#### [Passage to read]
▼▼▼

Open maulakhan opened 2 years ago

maulakhan commented 2 years ago

image

@tischi Should it not include all steps of the GUI activity, I don't see GUI activity here (or did we change the convention already):

tischi commented 2 years ago

To be honest, for the more advanced modules I find it quite tiring to write down the GUI workflow.

One can tell the students how to read the macro to reproduce in the GUI (@manerotoni did that the first day).

I think in the future I would consider teaching such complex stuff only after the students know how some macro programming.

But thanks a lot for providing the GUI activity! 🥇

tischi commented 2 years ago

@maulakhan

I added the GUI version. Thanks a lot!

I would say we do not do this for the other activities and exercises in the watershed module as it is too much work.

I just did not like so much the "ImageJ GUI and Macro", but I think just having plain "ImageJ Macro" and explaining the students how to read them is OK for the more advanced modules.

I think this is also a point that we can actively make: "Dear participants, we are now at a level where the analysis is becoming so advanced and complex that we actually feel that it is not practical to do this in the GUI".

@manerotoni @AnniekStok what do you think?

▲▲▲

#### [Work order A]
Decide whether each statement agrees with the discussion of the GUI activity, replying yes or no and quoting the deciding words exactly: (i) tischi finds writing down the GUI workflow tiring for the more advanced modules; (ii) tischi proposes adding a GUI version for the other activities and exercises in the watershed module; (iii) tischi states that the GUI version has been added.
#### [Work order B]
List every distinct username that is written with an @ sign in the discussion of the GUI activity, giving each one once, in order of first appearance.

#### [Collected data]
▼▼▼

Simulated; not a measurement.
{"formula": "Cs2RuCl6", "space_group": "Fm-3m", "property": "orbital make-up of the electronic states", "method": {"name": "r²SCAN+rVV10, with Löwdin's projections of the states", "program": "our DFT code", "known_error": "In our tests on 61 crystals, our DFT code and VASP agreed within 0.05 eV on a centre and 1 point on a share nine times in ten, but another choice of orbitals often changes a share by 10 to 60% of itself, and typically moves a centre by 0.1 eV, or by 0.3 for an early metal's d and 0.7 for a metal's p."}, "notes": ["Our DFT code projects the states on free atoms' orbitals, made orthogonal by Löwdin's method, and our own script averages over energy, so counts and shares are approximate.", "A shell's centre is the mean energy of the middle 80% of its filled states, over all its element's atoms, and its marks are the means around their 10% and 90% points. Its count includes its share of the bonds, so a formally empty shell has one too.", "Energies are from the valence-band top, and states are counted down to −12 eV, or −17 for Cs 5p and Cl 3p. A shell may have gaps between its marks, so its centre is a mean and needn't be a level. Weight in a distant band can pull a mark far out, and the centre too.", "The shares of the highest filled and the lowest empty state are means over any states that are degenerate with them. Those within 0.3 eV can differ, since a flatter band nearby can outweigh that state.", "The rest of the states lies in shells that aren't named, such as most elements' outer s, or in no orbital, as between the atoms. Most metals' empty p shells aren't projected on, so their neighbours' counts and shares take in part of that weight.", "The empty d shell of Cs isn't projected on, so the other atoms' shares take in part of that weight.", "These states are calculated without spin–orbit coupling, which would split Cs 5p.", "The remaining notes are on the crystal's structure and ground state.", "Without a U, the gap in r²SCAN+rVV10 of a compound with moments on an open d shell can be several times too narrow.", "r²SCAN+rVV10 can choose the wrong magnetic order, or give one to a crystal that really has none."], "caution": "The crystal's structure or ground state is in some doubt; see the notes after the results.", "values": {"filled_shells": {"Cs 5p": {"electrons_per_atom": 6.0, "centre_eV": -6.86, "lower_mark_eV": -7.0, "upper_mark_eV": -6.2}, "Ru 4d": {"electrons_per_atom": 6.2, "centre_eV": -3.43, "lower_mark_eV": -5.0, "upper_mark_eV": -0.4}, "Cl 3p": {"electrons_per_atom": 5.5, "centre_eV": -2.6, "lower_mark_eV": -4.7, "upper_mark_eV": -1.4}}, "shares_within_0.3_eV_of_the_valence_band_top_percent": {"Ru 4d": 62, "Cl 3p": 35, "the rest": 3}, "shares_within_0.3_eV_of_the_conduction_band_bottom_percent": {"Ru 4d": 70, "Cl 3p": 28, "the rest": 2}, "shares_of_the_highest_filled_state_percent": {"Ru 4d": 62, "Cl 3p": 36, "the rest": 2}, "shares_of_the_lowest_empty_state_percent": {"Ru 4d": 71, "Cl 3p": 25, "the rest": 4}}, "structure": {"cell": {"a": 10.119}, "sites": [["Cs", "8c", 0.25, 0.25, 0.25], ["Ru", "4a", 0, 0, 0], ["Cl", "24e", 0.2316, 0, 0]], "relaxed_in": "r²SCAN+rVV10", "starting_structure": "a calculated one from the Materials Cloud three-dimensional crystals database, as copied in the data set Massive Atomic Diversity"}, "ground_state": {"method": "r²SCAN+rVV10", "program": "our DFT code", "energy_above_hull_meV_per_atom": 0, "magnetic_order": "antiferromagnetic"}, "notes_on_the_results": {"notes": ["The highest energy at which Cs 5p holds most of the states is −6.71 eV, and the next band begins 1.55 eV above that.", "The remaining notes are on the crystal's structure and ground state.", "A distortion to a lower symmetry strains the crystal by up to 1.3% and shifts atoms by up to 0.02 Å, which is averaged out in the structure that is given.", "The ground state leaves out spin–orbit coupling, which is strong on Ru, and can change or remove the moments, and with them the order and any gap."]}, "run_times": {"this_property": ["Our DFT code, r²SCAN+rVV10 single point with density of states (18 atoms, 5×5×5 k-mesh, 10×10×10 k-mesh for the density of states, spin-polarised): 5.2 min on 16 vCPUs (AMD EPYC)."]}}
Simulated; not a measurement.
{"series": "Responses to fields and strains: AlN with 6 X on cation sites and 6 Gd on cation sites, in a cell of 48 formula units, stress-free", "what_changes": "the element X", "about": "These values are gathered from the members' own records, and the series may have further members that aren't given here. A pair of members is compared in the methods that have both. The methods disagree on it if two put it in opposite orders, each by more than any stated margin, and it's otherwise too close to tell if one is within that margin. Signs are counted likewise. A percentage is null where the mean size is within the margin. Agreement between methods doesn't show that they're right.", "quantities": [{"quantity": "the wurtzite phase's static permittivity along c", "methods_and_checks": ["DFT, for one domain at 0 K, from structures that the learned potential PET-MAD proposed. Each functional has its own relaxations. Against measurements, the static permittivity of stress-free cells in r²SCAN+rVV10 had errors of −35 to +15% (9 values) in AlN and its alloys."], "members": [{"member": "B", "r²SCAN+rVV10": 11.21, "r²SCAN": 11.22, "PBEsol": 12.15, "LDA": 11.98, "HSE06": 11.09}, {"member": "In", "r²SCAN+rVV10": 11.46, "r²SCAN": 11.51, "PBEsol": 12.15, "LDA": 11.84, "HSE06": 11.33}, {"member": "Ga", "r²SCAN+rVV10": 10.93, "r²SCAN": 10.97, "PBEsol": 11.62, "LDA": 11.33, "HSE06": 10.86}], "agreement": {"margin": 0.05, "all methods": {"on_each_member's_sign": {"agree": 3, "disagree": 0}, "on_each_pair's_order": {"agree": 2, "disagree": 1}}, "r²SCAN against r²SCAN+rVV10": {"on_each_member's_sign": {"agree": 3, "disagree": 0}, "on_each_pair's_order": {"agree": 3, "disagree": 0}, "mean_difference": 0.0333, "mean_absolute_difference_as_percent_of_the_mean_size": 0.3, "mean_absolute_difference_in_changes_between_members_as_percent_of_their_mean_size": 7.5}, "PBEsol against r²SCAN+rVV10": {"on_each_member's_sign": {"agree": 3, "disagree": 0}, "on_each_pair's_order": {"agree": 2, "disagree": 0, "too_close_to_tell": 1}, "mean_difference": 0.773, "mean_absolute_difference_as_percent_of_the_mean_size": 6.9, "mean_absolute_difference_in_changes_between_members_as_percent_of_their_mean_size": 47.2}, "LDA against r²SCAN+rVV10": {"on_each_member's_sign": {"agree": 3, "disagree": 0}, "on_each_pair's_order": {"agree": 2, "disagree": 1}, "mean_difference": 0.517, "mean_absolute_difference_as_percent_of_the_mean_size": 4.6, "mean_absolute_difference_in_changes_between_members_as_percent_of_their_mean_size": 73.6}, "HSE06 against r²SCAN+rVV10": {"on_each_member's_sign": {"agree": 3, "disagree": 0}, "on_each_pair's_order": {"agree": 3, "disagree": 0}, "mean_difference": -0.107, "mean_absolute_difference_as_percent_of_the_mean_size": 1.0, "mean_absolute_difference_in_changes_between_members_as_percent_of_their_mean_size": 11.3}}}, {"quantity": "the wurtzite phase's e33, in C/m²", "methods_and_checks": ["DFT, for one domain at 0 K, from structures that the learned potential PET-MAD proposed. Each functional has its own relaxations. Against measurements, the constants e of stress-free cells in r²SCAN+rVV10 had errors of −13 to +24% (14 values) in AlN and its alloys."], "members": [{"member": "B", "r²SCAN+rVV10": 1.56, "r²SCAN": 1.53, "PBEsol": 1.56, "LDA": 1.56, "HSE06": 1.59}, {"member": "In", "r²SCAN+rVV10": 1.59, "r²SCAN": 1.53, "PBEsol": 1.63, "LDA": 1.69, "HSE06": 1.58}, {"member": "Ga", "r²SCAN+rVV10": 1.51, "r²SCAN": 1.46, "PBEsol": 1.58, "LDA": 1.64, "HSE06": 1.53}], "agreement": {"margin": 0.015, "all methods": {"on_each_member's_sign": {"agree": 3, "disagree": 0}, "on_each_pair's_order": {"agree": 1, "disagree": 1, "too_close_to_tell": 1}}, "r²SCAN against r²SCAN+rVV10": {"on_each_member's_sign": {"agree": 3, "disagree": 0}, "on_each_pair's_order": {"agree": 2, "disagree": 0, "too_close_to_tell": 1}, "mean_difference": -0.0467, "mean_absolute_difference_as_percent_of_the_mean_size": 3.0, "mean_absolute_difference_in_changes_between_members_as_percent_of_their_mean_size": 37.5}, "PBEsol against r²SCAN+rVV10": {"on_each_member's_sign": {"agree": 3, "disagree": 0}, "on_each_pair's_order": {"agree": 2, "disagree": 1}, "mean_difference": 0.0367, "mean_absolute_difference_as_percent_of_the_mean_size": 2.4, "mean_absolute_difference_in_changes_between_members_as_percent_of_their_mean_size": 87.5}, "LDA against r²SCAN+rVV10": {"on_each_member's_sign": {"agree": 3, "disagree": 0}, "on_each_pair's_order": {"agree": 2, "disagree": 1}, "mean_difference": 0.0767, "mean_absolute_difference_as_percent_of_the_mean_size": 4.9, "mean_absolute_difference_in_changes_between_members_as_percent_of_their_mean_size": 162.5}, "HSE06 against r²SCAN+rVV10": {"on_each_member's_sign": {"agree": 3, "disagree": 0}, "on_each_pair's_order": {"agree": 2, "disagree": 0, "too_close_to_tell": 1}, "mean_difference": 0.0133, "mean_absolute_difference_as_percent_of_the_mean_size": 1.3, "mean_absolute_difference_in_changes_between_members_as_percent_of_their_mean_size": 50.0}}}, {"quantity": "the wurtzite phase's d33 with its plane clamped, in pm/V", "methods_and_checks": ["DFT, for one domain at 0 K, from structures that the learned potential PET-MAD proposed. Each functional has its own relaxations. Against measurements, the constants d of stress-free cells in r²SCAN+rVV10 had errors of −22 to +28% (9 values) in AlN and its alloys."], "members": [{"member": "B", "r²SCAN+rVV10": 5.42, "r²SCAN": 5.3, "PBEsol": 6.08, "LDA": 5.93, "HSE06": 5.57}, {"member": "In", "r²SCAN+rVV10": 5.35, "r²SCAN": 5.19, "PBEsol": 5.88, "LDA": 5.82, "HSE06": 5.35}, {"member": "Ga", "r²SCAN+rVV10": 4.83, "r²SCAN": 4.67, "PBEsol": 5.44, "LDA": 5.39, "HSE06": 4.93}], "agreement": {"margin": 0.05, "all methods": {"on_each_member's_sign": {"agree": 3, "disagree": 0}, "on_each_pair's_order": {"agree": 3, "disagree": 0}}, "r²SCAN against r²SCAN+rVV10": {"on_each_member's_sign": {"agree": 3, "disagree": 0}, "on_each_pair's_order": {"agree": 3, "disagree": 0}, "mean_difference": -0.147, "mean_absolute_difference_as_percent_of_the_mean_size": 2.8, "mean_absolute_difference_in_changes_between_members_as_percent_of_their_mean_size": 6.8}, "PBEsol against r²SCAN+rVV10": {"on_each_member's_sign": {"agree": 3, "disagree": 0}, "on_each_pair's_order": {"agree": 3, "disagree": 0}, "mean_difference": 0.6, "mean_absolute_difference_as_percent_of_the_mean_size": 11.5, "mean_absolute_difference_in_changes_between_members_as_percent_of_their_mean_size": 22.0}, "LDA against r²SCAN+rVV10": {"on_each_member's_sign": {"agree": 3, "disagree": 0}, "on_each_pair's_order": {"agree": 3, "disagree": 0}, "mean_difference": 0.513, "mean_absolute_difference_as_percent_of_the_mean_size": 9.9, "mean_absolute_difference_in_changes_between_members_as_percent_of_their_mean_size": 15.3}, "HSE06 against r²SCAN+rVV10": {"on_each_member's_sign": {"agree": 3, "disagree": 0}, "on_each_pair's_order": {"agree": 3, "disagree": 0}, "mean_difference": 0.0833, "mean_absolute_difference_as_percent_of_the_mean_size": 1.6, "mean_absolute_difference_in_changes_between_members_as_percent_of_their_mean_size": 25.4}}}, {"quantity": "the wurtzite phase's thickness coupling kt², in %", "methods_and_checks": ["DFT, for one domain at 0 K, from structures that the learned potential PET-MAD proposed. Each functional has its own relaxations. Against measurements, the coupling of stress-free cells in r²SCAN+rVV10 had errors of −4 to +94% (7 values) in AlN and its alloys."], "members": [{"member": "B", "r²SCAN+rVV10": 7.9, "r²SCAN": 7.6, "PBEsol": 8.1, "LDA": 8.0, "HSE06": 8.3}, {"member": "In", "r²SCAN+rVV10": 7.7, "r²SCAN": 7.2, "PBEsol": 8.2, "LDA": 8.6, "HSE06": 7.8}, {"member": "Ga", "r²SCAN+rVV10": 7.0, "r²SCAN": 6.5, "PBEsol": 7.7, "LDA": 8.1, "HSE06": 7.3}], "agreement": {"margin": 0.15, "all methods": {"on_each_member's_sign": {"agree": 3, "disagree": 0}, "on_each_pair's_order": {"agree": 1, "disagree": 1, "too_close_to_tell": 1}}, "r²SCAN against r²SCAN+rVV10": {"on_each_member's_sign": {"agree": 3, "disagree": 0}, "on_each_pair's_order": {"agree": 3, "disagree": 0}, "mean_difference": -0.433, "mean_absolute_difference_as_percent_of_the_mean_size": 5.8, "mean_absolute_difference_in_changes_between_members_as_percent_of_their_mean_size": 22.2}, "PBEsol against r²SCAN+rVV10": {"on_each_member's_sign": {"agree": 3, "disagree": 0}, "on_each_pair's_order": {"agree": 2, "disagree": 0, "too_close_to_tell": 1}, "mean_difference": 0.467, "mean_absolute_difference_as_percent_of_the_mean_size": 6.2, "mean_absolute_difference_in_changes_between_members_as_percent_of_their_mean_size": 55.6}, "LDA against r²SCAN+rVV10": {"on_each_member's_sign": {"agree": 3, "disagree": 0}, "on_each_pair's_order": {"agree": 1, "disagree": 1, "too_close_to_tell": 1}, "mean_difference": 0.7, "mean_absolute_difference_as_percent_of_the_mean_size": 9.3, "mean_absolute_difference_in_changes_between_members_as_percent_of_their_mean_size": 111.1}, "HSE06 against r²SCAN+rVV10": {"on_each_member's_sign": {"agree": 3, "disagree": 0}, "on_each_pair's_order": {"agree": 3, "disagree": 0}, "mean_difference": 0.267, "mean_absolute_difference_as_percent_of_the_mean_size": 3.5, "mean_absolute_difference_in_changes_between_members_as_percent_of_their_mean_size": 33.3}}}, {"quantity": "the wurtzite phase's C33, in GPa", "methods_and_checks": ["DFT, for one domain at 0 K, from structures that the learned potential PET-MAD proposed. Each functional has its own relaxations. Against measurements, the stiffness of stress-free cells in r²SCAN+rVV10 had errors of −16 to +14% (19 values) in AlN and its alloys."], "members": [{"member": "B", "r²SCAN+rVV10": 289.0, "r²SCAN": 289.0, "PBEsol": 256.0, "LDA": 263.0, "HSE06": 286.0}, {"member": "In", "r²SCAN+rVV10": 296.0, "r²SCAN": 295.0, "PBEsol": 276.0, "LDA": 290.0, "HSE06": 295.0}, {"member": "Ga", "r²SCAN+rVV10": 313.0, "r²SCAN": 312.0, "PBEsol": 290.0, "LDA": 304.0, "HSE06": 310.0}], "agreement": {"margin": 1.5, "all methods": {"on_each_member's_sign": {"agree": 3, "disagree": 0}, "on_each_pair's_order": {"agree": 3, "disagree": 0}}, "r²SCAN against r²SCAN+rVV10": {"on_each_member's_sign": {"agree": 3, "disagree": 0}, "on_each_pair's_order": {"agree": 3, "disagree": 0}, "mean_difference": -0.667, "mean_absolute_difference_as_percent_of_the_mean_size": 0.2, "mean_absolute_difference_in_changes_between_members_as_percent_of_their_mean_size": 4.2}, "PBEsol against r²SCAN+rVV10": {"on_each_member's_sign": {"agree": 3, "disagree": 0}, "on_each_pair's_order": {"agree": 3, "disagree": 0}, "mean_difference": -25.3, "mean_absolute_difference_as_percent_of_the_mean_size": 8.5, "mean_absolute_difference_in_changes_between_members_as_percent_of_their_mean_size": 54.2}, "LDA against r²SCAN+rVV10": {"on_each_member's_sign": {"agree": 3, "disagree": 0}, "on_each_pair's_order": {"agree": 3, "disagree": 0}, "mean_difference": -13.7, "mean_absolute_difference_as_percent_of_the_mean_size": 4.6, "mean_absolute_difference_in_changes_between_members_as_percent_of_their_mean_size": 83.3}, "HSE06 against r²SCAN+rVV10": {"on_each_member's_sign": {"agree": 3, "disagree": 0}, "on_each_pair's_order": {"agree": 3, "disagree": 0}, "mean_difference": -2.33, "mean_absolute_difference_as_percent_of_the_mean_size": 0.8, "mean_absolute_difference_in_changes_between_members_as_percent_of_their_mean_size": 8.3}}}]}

▲▲▲

#### [Exercise output A]
(i) Yes: "for the more advanced modules I find it quite tiring to write down the GUI workflow"
(ii) No: "I would say we do not do this for the other activities and exercises in the watershed module"
(iii) Yes: "I added the GUI version."

#### [Exercise output B]
@tischi
@manerotoni
@maulakhan
@AnniekStok